Data partitioning in S3 (Yandex Object Storage)

In S3 (Yandex Object Storage), it is possible to store very large volumes of data. At the same time, queries to this data may not need to touch all the data but only a part of it. If you describe the rules for marking the storage structure of your data in YDB, then data that is not needed for the query can even be skipped from being read from S3 (Yandex Object Storage). This mechanism significantly speeds up query execution without affecting the result.

For example, data is stored in the following directory structure:

year=2021
    month=01
    month=02
    month=03
year=2022
    month=01

The query below explicitly implies that only the data for February 2021 needs to be processed, and other data is not needed.

SELECT
    *
FROM
    objectstorage.'/'
WITH
(
    SCHEMA =
    (
        data String,
        year Int32,
        month Int32
    )
)
WHERE
    year=2021
    AND month=02

If the data partitioning scheme is not specified, then all stored data will be read from S3 (Yandex Object Storage), but as a result of processing, data for all other dates will be discarded.

If you explicitly describe the storage structure, specifying that the data in S3 (Yandex Object Storage) is placed in directories by years and months

SELECT
    *
FROM
    objectstorage.'/'
WITH
(
    SCHEMA =
    (
        data String,
        year Int32,
        month Int32
    ),
    PARTITIONED_BY = "['year', 'month']"
)
WHERE
    year=2021
    AND month=02

then during the query execution, not all data will be read from S3 (Yandex Object Storage), but only the data for February 2021. This will significantly reduce the volume of data processed and speed up processing, while the results of both queries will be identical.

Note

The example above shows working with data at the level of connections. This example is chosen for illustrative purposes only. We strongly recommend using "data bindings" to work with data and not using direct work with connections.

Syntax

When working at the connection level, partitioning is set using the partitioned_by parameter, where the list of columns is specified in JSON format.

SELECT
    *
FROM
    <connection>.<path>
WITH
(
    SCHEMA=(<field1>, <field2>, <field3>),
    PARTITIONED_BY="['field2', 'field3']"
)

In the partitioned_by parameter, the columns of the data schema by which the data stored in S3 (Yandex Object Storage) are partitioned are listed. The order of specifying fields in the partitioned_by parameter determines the nesting of S3 (Yandex Object Storage) directories within each other.

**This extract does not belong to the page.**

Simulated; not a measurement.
{"material": "amorphous SiO₂/largely crystalline HfO₂ with an oxide layer of 50% Mg and 50% Zr", "family": "dipole layers between amorphous silica and largely crystalline hafnia", "design": {"dopant": "Zr", "codopant": "Mg", "share": 50}, "added_cations_1e14_per_cm2": {"Mg": 3.63, "Zr": 3.63}, "method": "Learned potentials made this structure. NEP89 quenched the two films, and PET-MAD relaxed them, and then, with every mass set to 25 u, melted the middle of the stack at 5000 K, held it at 3200 K for 4.5 ps, cooled it to 1400 K in 9 ps and then to 100 K, and relaxed it. r²SCAN at 500 eV (PAW, Γ point, dipole correction) then relaxed it for up to 12 steps, towards 0.12 eV/Å. Atoms tagged 0 stayed where the potentials put them, and those tagged 2 moved as one body. The undoped stacks' and crystalline oxides' values were calculated beforehand in the DFT code, with the same PAW files. A threshold shift is the vacuum step of a blank, which is the same stack with a layer of HfO₂, less this stack's.", "check_against_measurements": "This method missed its check: for six elements, differences between mean shifts were 0.32 V off, where 0.25 was allowed and predicting no change gives 0.44. That supports a large change's direction, and not its size. The other quantities are unchecked. No measured shift was compared for Zr.", "limits": "There is no silicon channel, gate metal or fixed charge, and the layer was put at the interface by hand. The potentials have no explicit long-range electrostatics. PET-MAD's energies favour large dipoles more than r²SCAN's do, so it probably exaggerates differences between layers. The slab's free faces can set its gap. The melt's height is fixed by an assumed volume for each oxide, which the added thickness mostly repeats.", "note": "This is one small glass. Its step scatters from glass to glass by 0.6 to 1.2 V, depending on the layer, so only the mean of many is a prediction. A state's shares are as the DFT code divides it among the atoms, and another division would give other shares.", "zero_of_the_shifts": "The blank only adds HfO₂ to HfO₂, which should shift nothing, yet its vacuum step lies 0.26 ± 0.05 V from that of the stack with no layer, for an unknown cause. So the zero of these shifts is unsure by about that much, and those from the blank were mostly more negative than the measured ones. This layer's mean shift is negative from the blank and positive from the stack with no layer, so the calculation doesn't show which way it moves a threshold.", "threshold_shift_of_all_cells_V": {"mean": -0.186, "standard_error": 0.068, "cells": 127, "mean_from_the_stack_with_no_layer": 0.075}, "r2SCAN": {"vacuum_step_hafnia_less_silica_eV": 0.157, "slab_gap_eV": 3.923, "highest_filled_state_shares": {"O": 0.95, "Si": 0.0, "Hf": 0.05, "Zr": 0.0, "Mg": 0.0}, "lowest_empty_state_shares": {"O": 0.42, "Si": 0.07, "Hf": 0.05, "Zr": 0.45, "Mg": 0.01}, "threshold_shift_V": -1.552, "largest_force_left_eV_per_angstrom": 0.095, "dopants": {"Mg": {"effective_coordination_number": 4.6, "oxygen_bond_angstrom": 2.078, "share_of_its_oxygens_on_Si": 0.56, "share_of_its_oxygens_on_Hf": 0.56}, "Zr": {"effective_coordination_number": 5.22, "oxygen_bond_angstrom": 2.07, "share_of_its_oxygens_on_Si": 0.53, "share_of_its_oxygens_on_Hf": 0.58}}, "Si_O_Si_bridges": 38, "oxygens_on_one_Si": 20, "O_O_bonds": 0}, "structure_from_the_learned_potentials": {"cell_angstrom": [10.5, 10.5, 29.0], "elements": "O O Si O Si O O O O O Si Si O O O O O O O Si O O Si O O O O O Si O O O O Si O Si O Si O O Si O O O Si O O O Si O Si Si Si Si Si O O O O O O O O O Si Si Si Si O Si O Si O O O Hf O O O O O O O Hf Hf O O O O O Hf Hf O O O O O O Hf Hf O O Hf O Hf O O Hf Hf O Hf Hf O O Hf O Hf O O Hf O O O O O O Hf O Hf O O Hf O O O Hf O Hf Hf O O Hf Hf O O O Zr O Mg Mg O O O Mg O Zr Zr O O O Mg Zr O O", "tags": "11101100100001111100010011001010101110101001101101000000001100000111111121221212111222211121221111211111122112211222122221212222112211121122211211111111111111111111", "positions_angstrom": [[4.171, 2.915, 11.271], [10.203, 4.711, 9.707], [1.233, 0.692, 9.471], [2.556, 7.418, 8.936], [4.591, 9.677, 13.119], [6.551, 1.809, 12.157], [2.048, 0.667, 8.109], [3.734, 3.728, 6.176], [1.338, 9.658, 10.036], [0.396, 8.59, 7.892], [4.088, 7.032, 8.586], [5.14, 9.681, 7.057], [4.251, 5.845, 7.498], [4.258, 0.724, 12.778], [9.469, 7.345, 15.286], [4.355, 4.323, 16.071], [0.325, 7.266, 10.176], [10.457, 5.574, 12.189], [7.866, 5.01, 7.787], [4.957, 4.532, 6.86], [5.914, 10.472, 8.258], [8.005, 0.08, 9.899], [1.022, 4.642, 8.75], [4.654, 8.32, 7.796], [8.953, 2.277, 11.068], [6.384, 8.847, 10.432], [7.579, 8.41, 8.087], [7.849, 2.363, 8.526], [5.004, 2.189, 12.494], [9.134, 9.117, 6.015], [6.728, 1.016, 16.001], [1.551, 3.405, 7.838], [6.906, 4.446, 10.114], [1.189, 8.236, 9.24], [7.568, 4.656, 12.607], [10.009, 5.998, 10.717], [3.93, 6.753, 15.834], [7.139, 3.821, 8.606], [9.962, 3.528, 14.279], [9.204, 5.132, 5.644], [3.974, 5.641, 16.974], [6.347, 9.361, 5.982], [3.873, 10.435, 6.384], [2.218, 4.433, 9.948], [5.378, 7.756, 11.108], [7.524, 7.031, 5.9], [6.213, 6.661, 11.997], [0.257, 8.208, 18.553], [2.306, 0.413, 6.526], [1.926, 1.763, 10.43], [7.704, 5.474, 6.238], [7.001, 9.549, 9.082], [0.225, 5.644, 6.031], [2.143, 3.384, 6.296], [7.676, 8.526, 6.462], [5.615, 3.677, 8.077], [6.231, 4.824, 5.832], [2.024, 1.841, 5.792], [4.832, 6.767, 9.964], [10.215, 1.138, 9.079], [0.423, 7.21, 5.575], [0.58, 5.734, 7.625], [1.295, 9.807, 5.86], [1.266, 4.502, 5.467], [0.193, 8.676, 6.3], [2.567, 3.154, 10.981], [7.248, 5.497, 11.304], [8.766, 1.549, 9.647], [8.45, 6.427, 10.752], [9.147, 3.399, 15.729], [4.244, 8.569, 11.933], [10.064, 8.444, 14.191], [9.131, 6.755, 21.699], [4.117, 2.981, 19.306], [7.382, 9.508, 23.472], [5.634, 8.219, 23.092], [3.703, 0.192, 19.889], [2.136, 4.235, 21.509], [2.249, 10.258, 17.772], [3.886, 1.825, 23.531], [1.178, 5.705, 15.315], [9.721, 4.412, 16.872], [5.389, 5.828, 17.85], [9.138, 2.976, 23.097], [0.383, 0.391, 21.998], [5.64, 4.227, 21.512], [0.387, 1.825, 23.526], [6.179, 9.473, 13.354], [5.583, 0.324, 18.149], [8.728, 2.772, 19.035], [9.132, 8.22, 23.091], [6.885, 7.186, 17.061], [3.879, 9.509, 23.466], [7.383, 7.067, 23.519], [6.478, 6.437, 15.232], [3.728, 8.143, 19.529], [5.232, 8.454, 17.386], [7.247, 8.282, 19.048], [7.383, 5.636, 21.992], [9.086, 4.667, 19.027], [7.591, 0.299, 19.849], [6.356, 3.094, 17.791], [7.645, 1.429, 18.165], [4.207, 1.409, 16.294], [2.042, 9.165, 19.448], [3.881, 7.069, 23.518], [3.883, 4.264, 23.464], [2.28, 4.234, 19.357], [3.392, 1.408, 18.235], [0.379, 9.51, 23.463], [3.882, 5.638, 21.992], [0.08, 6.558, 16.772], [7.355, 5.268, 19.855], [7.388, 1.823, 23.533], [3.884, 0.391, 22.004], [0.385, 4.266, 23.46], [5.406, 9.187, 19.386], [5.637, 9.478, 21.514], [2.134, 6.757, 21.694], [5.638, 2.973, 23.099], [2.136, 1.505, 21.71], [7.189, 8.988, 15.843], [5.633, 6.751, 21.702], [0.416, 5.197, 19.679], [2.131, 9.481, 21.508], [9.136, 4.23, 21.509], [2.136, 2.977, 23.095], [5.637, 1.502, 21.717], [5.677, 2.827, 15.82], [1.809, 2.585, 18.401], [9.134, 1.506, 21.713], [7.385, 0.388, 22.005], [7.587, 3.476, 15.132], [8.683, 6.427, 17.756], [3.925, 5.381, 19.973], [2.132, 8.221, 23.088], [2.579, 5.462, 17.76], [5.564, 4.375, 19.381], [0.383, 5.64, 21.987], [7.388, 4.264, 23.467], [9.128, 9.48, 21.512], [9.103, 9.272, 19.386], [2.475, 7.514, 14.692], [0.384, 7.07, 23.514], [3.008, 5.895, 13.478], [3.858, 9.215, 14.514], [1.202, 4.848, 13.501], [8.502, 0.981, 13.647], [7.598, 10.353, 12.267], [0.587, 9.691, 16.956], [8.752, 8.814, 13.296], [0.325, 10.378, 19.941], [5.059, 3.16, 13.819], [4.823, 5.43, 14.36], [10.362, 9.798, 15.122], [8.527, 0.114, 15.42], [5.289, 10.019, 16.213], [9.143, 1.89, 16.375], [1.433, 8.012, 16.304], [8.99, 10.268, 17.613], [7.218, 7.829, 14.09], [8.333, 2.85, 12.901], [1.918, 3.359, 12.437], [0.92, 8.004, 13.474]]}, "structure_after_r2SCAN": {"cell_angstrom": [10.5, 10.5, 29.0], "elements": "O O Si O Si O O O O O Si Si O O O O O O O Si O O Si O O O O O Si O O O O Si O Si O Si O O Si O O O Si O O O Si O Si Si Si Si Si O O O O O O O O O Si Si Si Si O Si O Si O O O Hf O O O O O O O Hf Hf O O O O O Hf Hf O O O O O O Hf Hf O O Hf O Hf O O Hf Hf O Hf Hf O O Hf O Hf O O Hf O O O O O O Hf O Hf O O Hf O O O Hf O Hf Hf O O Hf Hf O O O Zr O Mg Mg O O O Mg O Zr Zr O O O Mg Zr O O", "tags": "11101100100001111100010011001010101110101001101101000000001100000111111121221212111222211121221111211111122112211222122221212222112211121122211211111111111111111111", "positions_angstrom": [[4.137, 2.834, 11.113], [10.168, 4.682, 9.647], [1.185, 0.674, 9.442], [2.556, 7.418, 8.936], [4.432, 9.583, 13.022], [6.443, 1.651, 11.964], [2.048, 0.667, 8.109], [3.734, 3.728, 6.176], [1.315, 9.654, 10.033], [0.396, 8.59, 7.892], [4.088, 7.032, 8.586], [5.14, 9.681, 7.057], [4.251, 5.845, 7.498], [4.116, 0.622, 12.633], [9.293, 7.1, 15.08], [4.15, 4.043, 15.915], [0.322, 7.228, 10.142], [10.374, 5.464, 12.118], [7.866, 5.01, 7.787], [4.957, 4.532, 6.86], [5.914, 10.472, 8.258], [8.007, 0.065, 9.876], [1.022, 4.642, 8.75], [4.654, 8.32, 7.796], [8.942, 2.279, 11.032], [6.389, 8.858, 10.448], [7.579, 8.41, 8.087], [7.849, 2.363, 8.526], [4.915, 2.056, 12.334], [9.134, 9.117, 6.015], [6.592, 0.764, 15.871], [1.551, 3.405, 7.838], [6.889, 4.426, 10.108], [1.189, 8.236, 9.24], [7.55, 4.62, 12.589], [9.978, 5.966, 10.666], [3.696, 6.492, 15.72], [7.139, 3.821, 8.606], [9.838, 3.301, 14.15], [9.204, 5.132, 5.644], [3.737, 5.35, 16.829], [6.347, 9.361, 5.982], [3.873, 10.435, 6.384], [2.19, 4.442, 9.955], [5.38, 7.725, 11.076], [7.524, 7.031, 5.9], [6.229, 6.661, 11.977], [0.006, 7.843, 18.353], [2.306, 0.413, 6.526], [1.825, 1.776, 10.377], [7.704, 5.474, 6.238], [7.001, 9.549, 9.082], [0.225, 5.644, 6.031], [2.143, 3.384, 6.296], [7.676, 8.526, 6.462], [5.615, 3.677, 8.077], [6.231, 4.824, 5.832], [2.024, 1.841, 5.792], [4.896, 6.732, 9.913], [10.176, 1.094, 9.01], [0.423, 7.21, 5.575], [0.58, 5.734, 7.625], [1.295, 9.807, 5.86], [1.266, 4.502, 5.467], [0.193, 8.676, 6.3], [2.535, 3.12, 10.935], [7.252, 5.47, 11.295], [8.758, 1.538, 9.632], [8.422, 6.412, 10.692], [9.046, 3.1, 15.605], [4.164, 8.496, 11.799], [9.909, 8.233, 14.036], [8.879, 6.346, 21.501], [3.881, 2.62, 19.126], [7.129, 9.099, 23.274], [5.382, 7.81, 22.894], [3.472, -0.179, 19.683], [1.884, 3.826, 21.311], [2.044, 9.948, 17.587], [3.633, 1.416, 23.333], [1.027, 5.505, 15.199], [9.591, 4.122, 16.746], [5.158, 5.529, 17.696], [8.886, 2.568, 22.899], [0.131, -0.018, 21.8], [5.387, 3.818, 21.314], [0.135, 1.416, 23.328], [6.009, 9.396, 13.346], [5.359, 0.022, 17.96], [8.539, 2.429, 18.82], [8.88, 7.811, 22.893], [6.645, 6.88, 16.913], [3.627, 9.101, 23.269], [7.131, 6.659, 23.321], [6.25, 6.173, 15.061], [3.494, 7.778, 19.295], [4.999, 8.176, 17.175], [6.996, 7.949, 18.846], [7.131, 5.227, 21.794], [8.86, 4.325, 18.851], [7.356, -0.061, 19.654], [6.152, 2.792, 17.635], [7.448, 1.079, 17.994], [4.065, 1.138, 16.076], [1.829, 8.82, 19.244], [3.628, 6.661, 23.32], [3.631, 3.856, 23.266], [2.036, 3.862, 19.155], [3.201, 1.078, 18.006], [0.127, 9.102, 23.265], [3.63, 5.23, 21.794], [-0.14, 6.318, 16.632], [7.114, 4.906, 19.662], [7.135, 1.414, 23.335], [3.632, -0.018, 21.806], [0.133, 3.857, 23.262], [5.145, 8.86, 19.182], [5.385, 9.069, 21.316], [1.882, 6.349, 21.496], [5.386, 2.565, 22.901], [1.884, 1.097, 21.512], [7.028, 8.692, 15.713], [5.381, 6.343, 21.504], [0.182, 4.836, 19.509], [1.879, 9.072, 21.311], [8.884, 3.822, 21.311], [1.884, 2.568, 22.897], [5.384, 1.094, 21.519], [5.516, 2.572, 15.692], [1.614, 2.25, 18.116], [8.882, 1.097, 21.515], [7.133, -0.02, 21.808], [7.478, 3.21, 15.027], [8.448, 6.116, 17.555], [3.669, 5.014, 19.774], [1.88, 7.813, 22.89], [2.337, 5.124, 17.586], [5.32, 4.032, 19.203], [0.13, 5.232, 21.789], [7.136, 3.855, 23.269], [8.875, 9.072, 21.314], [8.866, 8.913, 19.196], [2.298, 7.333, 14.575], [0.132, 6.661, 23.316], [2.848, 5.74, 13.342], [3.657, 9.051, 14.365], [1.065, 4.646, 13.428], [8.35, 0.817, 13.49], [7.44, 10.186, 12.153], [0.343, 9.486, 16.807], [8.572, 8.65, 13.18], [0.081, 10.003, 19.728], [5.008, 3.013, 13.658], [4.617, 5.187, 14.24], [10.196, 9.585, 14.96], [8.341, -0.158, 15.218], [5.15, 9.737, 16.017], [9.064, 1.573, 16.174], [1.195, 7.797, 16.146], [8.777, 9.955, 17.431], [7.098, 7.54, 13.972], [8.161, 2.717, 12.85], [1.95, 3.217, 12.418], [0.77, 7.826, 13.315]]}, "run_times": ["melt and quench of 2 cells with the learned potential PET-MAD, 64 runs (164 atoms): 2,145 to 4,724 s each on 4 vCPUs (AMD EPYC, Intel Xeon).", "r²SCAN relaxation, 127 runs (164 atoms): 98 to 1,416 s each on 16 vCPUs (AMD EPYC, Intel Xeon).", "HSE06 single point, 4 runs (164 atoms): 370 to 740 s each on 16 vCPUs (AMD EPYC, Intel Xeon)."]}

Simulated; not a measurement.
{"formula": "ScMg2", "space_group": "Cmcm", "property": "electric field gradients and quadrupole couplings", "method": {"name": "r²SCAN", "program": "dft", "known_error": "In our tests on 74 crystals, none a known magnet or with a U, 83 quadrupole couplings lay typically 10% from the measured ones, but small ones can be far off, and in four salts with nearly degenerate d orbitals Fe's Mössbauer splittings were mostly 1.6 to 3 times too large."}, "notes": ["The gradients are for atoms at rest. Vzz is the tensor's principal value of largest size. A coupling is the size of eQVzz/h, for the isotope's tabulated quadrupole moment Q (Stone, IAEA, INDC(NDS)-0833, 2021). A site's number counts its element's sites in the structure's order.", "The gradients are those of the magnetic state, whose order, uneven filling of the orbitals or slight distortion can give a site a gradient or an asymmetry that the structure's symmetry forbids. Where it makes a site's atoms differ, the largest is given. An NQR line leaves out the hyperfine field of that order, which would split it."], "caution": "Some of these results are doubtful; see the notes after them.", "structure": {"cell": {"a": 3.283, "b": 16.404, "c": 5.173}, "sites": [["Sc", "4c", 0, 0.0583, 0.25], ["Mg", "4c", 0, 0.3909, 0.25], ["Mg", "4c", 0, 0.7263, 0.25]], "relaxed_in": "r²SCAN", "starting_structure": "a calculated one from the Materials Project"}, "values": {"sites": {"Sc": {"Vzz_1e21_V_per_m2": -0.8, "asymmetry": 0.49, "Vzz_axis": "along a (towards a neighbouring Sc)", "isotope": "45Sc", "quadrupole_coupling_size_MHz": 4.24, "highest_NQR_line_MHz": 0.885}, "Mg1": {"Vzz_1e21_V_per_m2": -0.28, "asymmetry": 0.7, "isotope": "25Mg", "quadrupole_coupling_size_MHz": 1.36, "highest_NQR_line_MHz": 0.377}, "Mg2": {"Vzz_1e21_V_per_m2": -0.4, "asymmetry": 0.2, "isotope": "25Mg", "quadrupole_coupling_size_MHz": 1.92, "highest_NQR_line_MHz": 0.572}}}, "ground_state": {"method": "r²SCAN", "program": "dft", "energy_above_hull_meV_per_atom": 15, "magnetic_order": "ferromagnetic", "kind_of_order_is_decided_in_this_method": false}, "notes_on_the_results": {"notes": ["At Mg1 and Mg2, a coarser mesh of k-points may change the gradient by up to a quarter, or by 0.04 × 10²¹ V/m² where it is small.", "The remaining notes are on the crystal's structure and ground state.", "Another structure of this formula, one built by analogy in space group I4/mmm, lies 8 meV per atom below the crystal.", "The magnetic order is undecided, since the lowest states are too close to rank with confidence. DFT often gives a metal weak moments that the real one lacks, so this one's may not be real."]}, "run_times": {"this_property": ["r²SCAN single point with electric field gradients, 2 runs (6 atoms, spin-polarised): 45 s (1,280 k-points) and 2.1 min (2,880 k-points) on 16 vCPUs (Intel Xeon)."]}}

For example, PARTITIONED_BY=['year', 'month'] defines the directory structure

year=2021
    month=01
    month=02
    month=03
year=2022
    month=01

And partitioned_by=['month', 'year'] defines another directory structure

month=01
    year=2021
    year=2022
month=02
    year=2021
month=03
    year=2021

Supported data types

Partitioning is possible only with the following set of YQL data types:

  • Uint16, Uint32, Uint64
  • Int16, Int32, Int64
  • String, Utf8

When using other types for specifying partitioning, an error is returned.

Supported storage path formats

The storage path format, where the name of each directory explicitly specifies the column name, is called the "Hive-Metastore format" or simply the "Hive format."

This format looks as follows:

month=01
    year=2021
    year=2022
month=02
    year=2021
month=03
    year=2021

Warning

The basic partitioning mode in YDB supports only the Hive format.

Use the Extended Data Partitioning mode to specify arbitrary storage paths.